Title:Exact semiclassical dynamics of generic Lipkin-Meshkov-Glick model

Abstract:Lipkin-Meshkov-Glick model is paradigmatic to study quantum phase transition in equilibrium or non-equilibrium systems and entanglement dynamics for a variety of disciplines. In thermodynamics limit, quantum fluctuations are negligible, its semiclassical dynamics in presence of only one nonlinear couplings, as a good benchmark to study quantum fluctuation in finite-size system, can be well obtained in terms of Jacobi elliptic functions. In this work, we extend this semiclassical analysis into the regime where both nonlinear interactions are present, and successfully obtain its exact solutions of semiclassical equations by constructing an auxiliary function that is a linear combination of the $y$ and $z$ component of the classical spin in thermodynamic limit.
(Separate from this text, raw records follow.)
Computed properties of SrCaTiSnO6 (Pmm2)

This crystal was modelled from Ba2TiSnO6 (Pm; itself made from BaTiO3 by substitution) by replacing 50% of the Ba by Sr in an ordered pattern, then replacing Ba by Ca.

How was it computed?
LDA: plane-wave DFT, gave the structure
HSE06: hybrid DFT, at the LDA geometry
MACE-MPA-0: machine-learned potential, relaxed for itself

Computing times, on virtual CPUs of a shared Intel Xeon (Granite Rapids) server
Method | k-points | One run
LDA | 4×4×6 | 36 s on 1 CPU
r2SCAN | 4×4×6 | 78 s on 1 CPU
HSE06 | 3×3×3 | 2 min on 2 CPUs
MACE-MPA-0 | n/a | under 1 s on 1 CPU
One run is the wall time to compute the 10-atom cell from scratch, at fixed geometry with those k-points, plus any analysis of its bands, orbitals and charges, which differs between methods.

A machine-learned potential finds that this structure, once disturbed, distorts and gains at least 45 meV per atom. The HSE06 k-mesh misses a band edge, which was reached by a step of 0.36 eV along the LDA bands.

Where are the atoms?
The crystal is orthorhombic (Pmm2). Its primitive cell in POSCAR format:
SrCaTiSnO6
1.0
0 5.5207 0
0.0113 0 -5.5034
-4.0231 0 -0.0082
O Ti Sn Sr Ca
6 1 1 1 1
Direct
0.2583 0.75 0.5411
0 0.4942 0.0125
0.7417 0.75 0.5411
0.7417 0.2385 0.5411
0.5 0.9942 0.0281
0.2583 0.2385 0.5411
0.5 0.9942 0.4712
0 0.4942 0.5042
0 0.9942 0.9792
0.5 0.4942 0.8983

What does the calculation predict?
Method | Band gap (eV) | Formation energy (eV/atom) | Volume per atom (Å³) | Harmonic-mean electron mass (m_e)
LDA | 3.19 | −2.996 | 12.22 | 1.726
HSE06 | 4.95 | n/a | n/a | n/a
MACE-MPA-0 | n/a | −2.781 | 13.10 | n/a

In LDA the gap is indirect; the valence edge is mainly O p; the conduction edge is mainly Ti d.

What is known of its stability?
At 0 K, LDA finds it unstable, with imaginary vibration at the zone centre (down to 92i cm⁻¹).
CsTlBr2 (R-3m)

The starting structure is a calculated one from the Alexandria database (agm002041221).

How was it computed?
r2SCAN: meta-GGA DFT (our DFT code), gave the structure
HSE06: hybrid DFT (VASP), at the r2SCAN geometry
PBEsol: plane-wave DFT (our DFT code), relaxed for itself

Computing times, on virtual CPUs of a shared Intel Xeon server
Method | k-points | One run
r2SCAN (our DFT code) | 7×7×7 | 88 s on 1 CPU
PBEsol (our DFT code) | 7×7×7 | 40 s on 1 CPU
TASK (VASP) | 7×7×7 | not given
r2SCAN+rVV10+SOC (our DFT code) | 7×7×7 | 2.4 min on 1 CPU
HSE06 (VASP) | 4×4×4 | not given
DD-RSH-CAM (our DFT code) | 4×4×4 | 3 min on 1 CPU
RPA@r2SCAN (VASP) | n/a | not given
HSE06+BSE (VASP) | 6×6×6 | not given
One run is the wall time to compute the 4-atom cell from scratch, at fixed geometry with those k-points, plus any analysis of its bands, orbitals and charges, which differs between methods. One run of DD-RSH-CAM (our DFT code) leaves out the run for its permittivity. The time of a method with +BSE in its name includes its semilocal bands and screening, but not the run whose gap it borrows. The RPA's time for a cell covers about twenty starts of its program, on the primitive cell and several k-meshes, which count as one run.

Spin-orbit coupling is left out of the properties listed below, though the crystal holds Tl. The formation energy's elemental references include the Br2 molecule.

Where are the atoms?
The crystal is trigonal (R-3m). Its primitive cell in POSCAR format:
CsTlBr2
1.0
-4.9474 0 0
2.4737 -4.2846 0
2.4737 1.4282 8.0577
Br Cs Tl
2 1 1
Direct
0.4842 0.2421 0.7263
0.5158 0.7579 0.2737
0 0 0
0 0.5 0.5

Cs has 6 Br at 3.61 Å; Tl has 6 Br at 3.39 Å.

What is known of its stability?
At 0 K, r2SCAN finds no imaginary vibration at the zone centre. The RPA's numerical error is about 5 meV per atom in a crystal with a clear gap and 15 in one without, or at times three times that, so it doesn't resolve smaller differences. In RPA@r2SCAN (VASP), at the r2SCAN geometry, this crystal's formation energy from the elements is −1.573 eV/atom.

What does the calculation predict?
Property | Method and value
Band gap (eV) | r2SCAN gives 3.63, HSE06 gives 4.12, PBEsol gives 3.04
Formation energy (eV/atom) | r2SCAN gives −1.578, PBEsol gives −1.386
Volume per atom (Å³) | r2SCAN gives 42.70, PBEsol gives 40.48
Mean static permittivity | r2SCAN gives 10.3, PBEsol gives 11.0
Bulk modulus (GPa) | PBEsol gives 17
Harmonic-mean electron mass (m_e) | r2SCAN gives 0.471, PBEsol gives 0.432

In r2SCAN the gap is indirect; the valence edge is mainly Br p and Tl s; the conduction edge is mainly Tl p. TASK in the program VASP disagrees on the band gap, giving 5.36 eV. The hybrid DD-RSH-CAM in our DFT code disagrees on the band gap, giving 5.32 eV. Excitons were added by the Bethe-Salpeter equation (HSE06+BSE, in VASP), on r2SCAN bands moved rigidly to the gap of HSE06. In tests, such excitons' binding energies lay 10 to 90% above those of published calculations. The ions are held still. In a polar crystal their screening weakens the real binding, at times severalfold if it is well under 1 eV. The equation's k-mesh and limited bands can put its refractive index 5% off, or 10% near the absorption edge. HSE06's gap is often 1 to 3 eV too narrow in a wide-gap crystal, and about 1 eV in a thin film, which puts the excitons too low by as much, and an index up to 15% too high. In HSE06+BSE, the lowest direct exciton's binding energy is 0.60 eV, the lowest bright exciton's energy is 3.70 eV and the mean refractive index at 589 nm is 2.09. The binding energy counts from the smallest direct gap, and that exciton is bright.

Crystal record: TiMo7 (Cmmm)

The starting structure is that of Mo (Im-3m), with 1/8 of the Mo replaced by Ti in one ordered arrangement.

We optimised the atoms and lattice with plane-wave r2SCAN in VASP, keeping the symmetry. We then ran LDA (VASP) on the result. For comparison we relaxed it with the machine-learned potential PET-OMAD-S.

Computing times, on virtual CPUs of a shared Intel Xeon server
Method | k-points | One run
r2SCAN (VASP) | 7×7×8 | not given
r2SCAN (GPAW) | 7×7×8 | 4.4 min on 8 CPUs
LDA (VASP) | 7×7×8 | not given
PET-OMAD-S | n/a | under 1 s on 1 CPU
One run is the wall time to compute the 8-atom cell from scratch, at fixed geometry with those k-points, plus any analysis of its bands, orbitals and charges, which differs between methods.

The density of states is a broadened average over interpolated bands, and can be 20% or more from the value at the Fermi level itself.

Formation energy (eV/atom): r2SCAN gives −0.091, PET-OMAD-S gives −0.083
Bulk modulus (GPa): PET-OMAD-S gives 238
Density of states within 0.4 eV of E_F (states/eV per atom): r2SCAN gives 0.51, LDA gives 0.56

At 0 K, PET-OMAD-S finds no imaginary vibration in a supercell of 64 atoms.

{"space_group": "Cmmm (No. 65)", "abc_angstrom": [6.308, 8.895, 4.46], "angles": [90, 90, 90], "sites": [["Ti", "2a", 0, 0, 0], ["Mo", "4h", 0.251, 0, 0.5], ["Mo", "2b", 0, 0.5, 0], ["Mo", "4e", 0.25, 0.25, 0], ["Mo", "4j", 0, 0.2475, 0.5]]}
Tetragonal TiAgZnSn from first principles

TiAgZnSn was built from TiAgZnIn (P4mm) by replacing In by Sn.

The geometry is from r2SCAN (our DFT code, 500 eV cutoff) under symmetry constraints. Values from the hybrid HSE06 (our DFT code) follow a separate relaxation.

Computing times, on virtual CPUs of a shared AMD EPYC server
Method | k-points | One run
r2SCAN (our DFT code) | 12×12×5 | 36 s on 1 CPU
LAK (VASP) | 12×12×5 | not given
HSE06 (our DFT code) | 10×10×4 | 1.7 min on 2 CPUs
HISS (our DFT code) | 10×10×4 | 1.8 min on 2 CPUs
One run is the wall time to compute the 4-atom cell from scratch, at fixed geometry with those k-points, plus any analysis of its bands, orbitals and charges, which differs between methods.

A machine-learned potential finds that this structure, once disturbed, distorts and gains at least 18 meV per atom. The plasma energy is the unscreened one, from the bands' slopes on the Fermi surface, which was sampled on a fine grid of its own, and not on the k-mesh. It is not the plasmon's energy, which is shifted by transitions between bands. Among metals that have been measured, Drude fits to optical data mostly come within 10% of such values for simple and noble metals. They are up to about 40% lower for transition metals and their compounds, and lower still for strongly correlated ones. The mean over directions is a root mean square, and can be far from the value in any one direction: here the values in the basal plane and along c differ by a factor of up to 2.4. The product ρλ of resistivity and mean free path follows from the Fermi surface alone, which was sampled on a fine grid of its own, and not on the k-mesh. It assumes one mean free path λ for all electrons, and gives neither ρ nor λ by itself. The smaller it is, the less resistivity a thin film's or wire's surfaces add. As a guide to real films it is rough: among metals that have been measured, fits to resistivity against thickness match it for some, and are larger for most, at times tenfold. The mean over directions is a harmonic one, and can be far from the value in any one direction: here the values in the basal plane and along c differ by a factor of up to 4.0. HSE06 tends to make a metal's bands too wide and its moments too large, so a GGA is often nearer to measurement.

data_TiAgZnSn
_symmetry_space_group_name_H-M 'P4mm'
_symmetry_Int_Tables_number 99
_cell_length_a 3.032
_cell_length_b 3.032
_cell_length_c 7.792
_cell_angle_alpha 90
_cell_angle_beta 90
_cell_angle_gamma 90
loop_
_atom_site_label
_atom_site_fract_x
_atom_site_fract_y
_atom_site_fract_z
Ti1 0 0 0.0073
Zn1 0.5 0.5 0.2217
Ag1 0 0 0.4365
Sn1 0.5 0.5 0.7322

At 0 K, PBEsol in our DFT code finds almost no stiffness against one strain.

Method | Formation energy (eV/atom) | Volume per atom (Å³) | Drude plasma energy (mean over directions), in eV | Resistivity times mean free path, ρλ (mean over directions), in 10⁻¹⁶ Ω m²
r2SCAN | −0.064 | 17.91 | 3.67 | 17.0
HSE06 | −0.075 | 18.10 | n/a | n/a

It has no band gap in r2SCAN, and the states at the Fermi level are mainly Ti d. It has none in HSE06 or HISS either.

Trigonal AgInTe2 from first principles

The starting structure is that of HgTe (F-43m), with Hg replaced by equal parts of Ag and In in one ordered arrangement.

Method
PBEsol: plane-wave DFT (Quantum ESPRESSO), gave the structure
PET-OMAD-S: machine-learned potential, relaxed for itself
r2SCAN+D3(BJ): meta-GGA DFT (GPAW), at the PBEsol geometry

Computing times, on virtual CPUs of a shared server
Method | k-points | One run
PBEsol (Quantum ESPRESSO) | 10×10×10 | 6.5 min on 8 CPUs
r2SCAN+D3(BJ) (GPAW) | 10×10×10 | not given
PET-OMAD-S | n/a | under 1 s on 1 CPU
One run is the wall time to compute the 4-atom cell from scratch, at fixed geometry with those k-points, plus any analysis of its bands, orbitals and charges, which differs between methods.

The density of states is a broadened average over interpolated bands, and can be 20% or more from the value at the Fermi level itself. The Fermi velocity is from interpolated bands, which at times puts it 10 to 20% too low.

Structure
data_AgInTe2
_symmetry_space_group_name_H-M 'R3m'
_symmetry_Int_Tables_number 160
_cell_length_a 4.578
_cell_length_b 4.578
_cell_length_c 21.984
_cell_angle_alpha 90
_cell_angle_beta 90
_cell_angle_gamma 120
loop_
_atom_site_label
_atom_site_fract_x
_atom_site_fract_y
_atom_site_fract_z
Ag1 0 0 0.9905
In1 0 0 0.5079
Te1 0 0 0.1196
Te2 0 0 0.6321

Properties
Formation energy (eV/atom): PBEsol gives −0.157, PET-OMAD-S gives −0.162
Volume per atom (Å³): PBEsol gives 33.25, PET-OMAD-S gives 33.30
Bulk modulus (GPa): PET-OMAD-S gives 40
Density of states at E_F (states/eV per atom): PBEsol gives 0.19, r2SCAN+D3(BJ) gives 0.12
Mean Fermi velocity (10⁵ m/s): PBEsol gives 3.9

It has no band gap in PBEsol.

Experiment
A sample of this composition has been made, with a cell that fits I-42d (Guehne et al., 2022).

Stability
At 0 K, PET-OMAD-S finds no imaginary vibration in a supercell of 32 atoms.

Computed properties of TiTaRhAl (P4mm)

This crystal was modelled from TiTaRuAl (P4mm; itself made from TaRu by substitution) by replacing Ru by Rh.

How was it computed?
We optimised the atoms and lattice with plane-wave PBEsol, keeping the symmetry. For comparison we relaxed it with the machine-learned potential PET-MAD-S 1.6.

Computing times, on virtual CPUs of a shared Intel Xeon (Granite Rapids) server
Method | k-points | One run
PBEsol | 13×13×5 | 32 s on 1 CPU
r2SCAN | 13×13×5 | 22 s on 1 CPU
PET-MAD-S 1.6 | n/a | under 1 s on 1 CPU
One run is the wall time to compute the 4-atom cell from scratch, at fixed geometry with those k-points, plus any analysis of its bands, orbitals and charges, which differs between methods.

The plasma energy is the unscreened one, from the bands' slopes on the Fermi surface, which was sampled on a fine grid of its own, and not on the k-mesh. It is not the plasmon's energy, which is shifted by transitions between bands. Among metals that have been measured, Drude fits to optical data mostly come within 10% of such values for simple and noble metals. They are up to about 40% lower for transition metals and their compounds, and lower still for strongly correlated ones. The mean over directions is a root mean square. Spin-orbit coupling can matter with Ta: in tests on metals with 5d elements, it lowered the plasma energy by 5% typically and 17% at most. The resistivity is only the part that phonons cause in a perfect, ordered crystal, by the Boltzmann equation with harmonic phonons and no thermal expansion. In tests, half of 39 compounds measured 1.2 to 2 times PBEsol's, in part from their defects. A third measured more, carbides often several times as much, and a few somewhat less. Spin-orbit coupling is left out, and can matter with Ta: in tests with Ta, W, Re, Ir and Pt, leaving it out put the resistivity 4 to 36% low. The mean over directions is the inverse of the mean conductivity, and is near a polycrystal's value.

Where are the atoms?
The crystal is tetragonal (P4mm). Its primitive cell in extended XYZ format, in Å:
4
Lattice="2.8412 0 0 0 2.8412 0 0 0 7.6961" pbc="T T T"
Al 0 0 3.875
Ti 1.421 1.421 5.912
Rh 0 0 7.62
Ta 1.421 1.421 1.833

What does the calculation predict?
Formation energy (eV/atom): PBEsol gives −0.452, PET-MAD-S 1.6 gives −0.453
Volume per atom (Å³): PBEsol gives 15.53, PET-MAD-S 1.6 gives 15.55
Resistivity from phonons at 300 K (mean over directions), in μΩ cm: PBEsol gives 41.2
Drude plasma energy (mean over directions), in eV: PBEsol gives 3.56

It has no band gap in PBEsol, and the states at the Fermi level are mainly Ti d and Ta d.

What is known of its stability?
At 0 K, PBEsol finds no imaginary vibration in a supercell of 72 atoms.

Taking implementation of Lipkin-Meshkov-Glick model in a Bose-Einstein condensate setup as an example, we figure out all classical dynamical modes, specially find out mesoscopic self-trapping mode in population and phase-difference space even persists in presence of both nonlinear couplings. Our results would be useful to analyze dynamical phase transitions and entanglement dynamics of Lipkin-Meshkov-Glick model in presence of both nonlinear couplings.